By Adam Cummings
On Tuesday the 5th of October the Literature and Media programmes organised a group free trip to see Blade Runner 2049 as part of the module 2EN440: Imaginary Worlds. The crowd, as you arrived within the York City Screen cinema, was definitely recognisable. If someone was to say, “Imagine a group of Science Fiction Literature students grouped together, waiting to see perhaps the most anticipated science fiction sequel to be released in thirty years”, I guarantee that you would at least be able to spot some key similarities among these people.
You also might think that I’m about to disparage my fellow classmates and one of the most welcoming communities in all of literature. You’d be wrong.
Among the safe confines of the Science Fiction/ Fantasy genre you’ll find some of the most welcoming, friendly, warm people you’ve ever met. For me, it seems to be a true penguin huddle of the abused. The different, and oftentimes, the bullied. For adults, escapism in literature is discouraged and looked down upon. But where else were we supposed to go?
It’s to the credit of the Science fiction community that there’s an overwhelming sense of belonging, a ridiculous amount of hope that’s begun to seep its way into the writing itself. You can see the change. Those who were present at Kaley’s Words Matter lecture need only look to her illustrious and gargantuan list of authors for inspiration. And it does indeed inspire. The science fiction community, thanks to the internet, is closer than ever, and even more productive. Take the ever growing community of the SCP, a hive mind of terrifying writers who delight in making us shiver late at night. Or the podcast Welcome to Nightvale, which I was introduced to recently as part of the Imaginary Worlds module. It’s unflinching willingness to parody gives every listener something to relate to.

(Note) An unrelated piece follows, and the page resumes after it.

DFT results

When the reaction [C6H6N]* + Mo(NtBu)2(NMe2)2 → NMe2* + [C6H6N]Mo(NtBu)2(NMe2)* (Mo(NtBu)2(NMe2)2 = bis(tert-butylimido)bis(dimethylamido)molybdenum) at a full inhibitor layer of aniline (bound by aniline → C6H6N* + ½ H2; 2.6 per nm²), less one molecule per cell, on bare Mo(110) (1.54 nm² cell) is calculated with optB88-vdW//r2SCAN+rVV10 (remark: not checked against measurements), the E(adsorbed products) − E(separated reactants) is -1.88 eV.
When the reaction Mo(NtBu)2(NMe2)2 → Mo(NtBu)2(NMe2)* + NMe2* (Mo(NtBu)2(NMe2)2 = bis(tert-butylimido)bis(dimethylamido)molybdenum) at a full inhibitor layer of acetic acid (bound by AcOH → C2H3O2* + ½ H2; 5.6 per nm²), less one molecule per cell, on bare TiN(100) (1.78 nm² cell) is calculated with optB88-vdW//r2SCAN+rVV10 (remark: not checked against measurements), the E(adsorbed products) − E(separated reactants) is -0.10 eV.
We ran r2SCAN+rVV10//rev-vdW-DF2 on *CH2C(O)CHC(CH)O + *O → *CH2C(O)CHC(C)O + *OH on Co(0001) (remark: not checked against measurements; its magnetic state may differ from rev-vdW-DF2's) and found that its reaction energy with each species adsorbed separately is 0.37 eV.
We ran r2SCAN on r2SCAN+rVV10 geometries on the reaction Hf-N + HF → Hf-F + H-N of one molecule with one Hf-N bond in amorphous Hf2Si2O5N2 (at one 2 Å bond picked as typical, with the attacked Hf bonded to 5 O and 1 N, and the leaving N to 2 Si and 1 Hf at angles of 100° and 139° to the bond) (remark: the same calculation in r2SCAN+rVV10 missed its lab check on reaction energies; a learned potential made the glass; other bonds change too; the search is unsure in glasses with a metal; the molecule splits at another bond first; the attacked bond doesn't fully break) and found that its Δ_rE relative to the infinitely separated molecule and glass, negative if exoergic is -0.48 eV.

But I digress, because not only were these people huddled together in a nerdy, over coated phalanx, they were all there for a purpose. That purpose was Blade Runner 2049. Masterfully introduced to us by our (probably) equally nerdy parents, Blade Runner is undeniably a seminal moment for science fiction film. A new step, the postmodern, the philosophical, the sweeping landscapes perfectly captured by Vangelis’ masterful command of the synth, the plumes of fire envisaged by geordie boy Ridley Scott. We were here to witness thirty years of building excitement; the possibility of seeing beloved Deckard again was palpable within our battalion. There was also questions among our group- we’d been hurt before. Sequels to beloved films are often famously bad. We enter, gravity bringing seats to us next to our lecturers, these gods of giving, allowing us to witness this monumental moment in science fiction film. In theory, it’s going to be a perfect combination- Villeneuve is directing Ridley’s vision. We all hold our collective breath.
We can identify with Blade Runner 2049’s release, the stress of the sequel, the anxiety of advancement. The panic of progress. Our theme of hope within this semester reflects our collective anticipation for this film, willing it to live up to our collective expectations. Nerds are the androids, the socially awkward next stage of human life.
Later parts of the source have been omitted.